### Page extract
Binary


Here is an example IJVM binary, click on the bytes

1D
EA
DF
AD
00
01
00
00
00
00
00
0C
FF
FF
FF
FF
00
00
00
02
00
00
00
03
00
00
00
00
00
00
00
0F
10
70
59
10
FF
60
59
59
10
FF
64
FD
FD
FD
FD

Explanation


During your first week you'll have to write a program that parses these files in the most basic way.

To make this process somewhat easier, here's a visual guide for an example program. It's spelled out as much as possible. Press the bytes to view their role.

Note:

The entire file is in BIG-ENDIAN, while your computers work in LITTLE-ENDIAN. TL;DR Endianness is about byte ordering. Whether [0x01, 0x00, 0x00, 0x00] should be 1 or 0x01000000, big endian means the first byte is the biggest, little endian means the first byte is the smallest. [see]

File header


Every file starts off with a small file header, especially for binaries these are often used to specify size/position of the parts of the binary.

The IJVM header is rather simple, containing no real meta data, like ELF-binaries do.

Magic bytes


The first 4 bytes of the file are the constant value 1DEADFAD, This is to identify the file as being an IJVM executable. You'll find that all sorts of files, like pictures, start with a constant number of bytes.

This custom is called MIME typing, and is used as both a way to identify the exact filetype, and to ensure you're not trying to run a file of the wrong type.

Note:

If you want to avoid a bunch of headaches, check this value before continuing, or you might end up in a rather weird debug session for trying to execute a jas file.

Constant pool


This is where the IJVM stores all of it's constants, similar to read-only memory. The idea is to store large numbers/very distinct numbers here constants here.

Constant pool origin


The first 4 bytes of the constant pool block represent the place the constant pool has to be "mapped in", into memory. In this case that's the address 0x00010000.

Binaries need to know where to find the constant they want, which for most assembly languages is given in an absolute address. E.g. 0x00010004, the computer will then directly read from there.

Note:

IJVM instructions that deal with constants actually work with an offset from the start of the constant pool, rather than absolute addresses. As such you don't really need to take this number into account.

Constant pool size


This is simply the number of bytes in this block excluding the origin and size.

In this case, this is: 0xc or 12 in decimal

Constant pool data


The actual constants, 32 bit signed integers (two's complement), since these are 4-bytes a piece, there are 12/4 = 3 constants here, these are:

   0xffffffff = -1
   0x00000002 =  2
   0x00000003 =  3

Text


Text is the section in the binary with the actual machine code, the translated assembly.

Text origin


This is really just the same story as the constant pool's origin

Note:

For the debugger bonus, you set a breakpoint on the virtual address, an absolute value, which you'll need to have read here.

Text size


IJVM assembly is variable sized, some instructions take arguments and take up more space than others. As such this number is not the same as the amount of instructions total.

Actual program


This will be the code your program will execute, we've written out the instructions that these bytes represent with their opcodes below:

 .main
   BIPUSH 0x70  // 10 70
   DUP          // 59
   BIPUSH 0xff  // 10 ff
   IADD         // 60
   DUP          // 59
   DUP          // 59
   BIPUSH 0xff  // 10 ff
   ISUB         // 64
   OUT          // fd
   OUT          // fd
   OUT          // fd
   OUT          // fd
 .end-main

### Tasks for this exercise
a. According to the guide to the IJVM binary, state the constant value that makes up the first 4 bytes of the file.
b. List each different instruction name that appears between ".main" and ".end-main" in the guide to the IJVM binary, giving every name only once and leaving out arguments and opcodes.

### Information provided
ML estimates (not simulated directly):

[ML-r²SCAN+U] ScInCo4O12 (No. 160): heat of formation = -1.33 eV atom⁻¹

Estimates, from a fitted model

For each compound: ML-estimated band gap [eV]; ML-estimated average atomic volume [Å^3]
Rb2Gd2Sb2Se9 | 1.37 30
Na5AlS4 | 3.58 22
RbTb2KSe4 | 2.89 30
Ho4Ti(SO)4 | 0.99 17.1
Ba3B2SnSe8 | 1.93 28
Y0.75La0.25VO4 | 3.51 13.8
CaSm2ZnF5 | 1.49 16.2
SrCo4Se7 | 0.44 18.9
CsDyHgTe3 | 1.70 37
hexagonal CdS0.97Te0.03 (space group P6_3mc, No. 186) | 2.34 25
Cs0.9Sc0.1GaS3 | 2.81 28
K0.95Na0.05AuI4O12 | 2.64 16.1
GeP2S5.96Se0.04 | 2.71 25
YISb | 0.87 33
Ga1.72Fe0.28O3 | 3.32 10.5
Se4O | 2.03 25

### Results by task
a. 1DEADFAD

b. BIPUSH, DUP, IADD, ISUB, OUT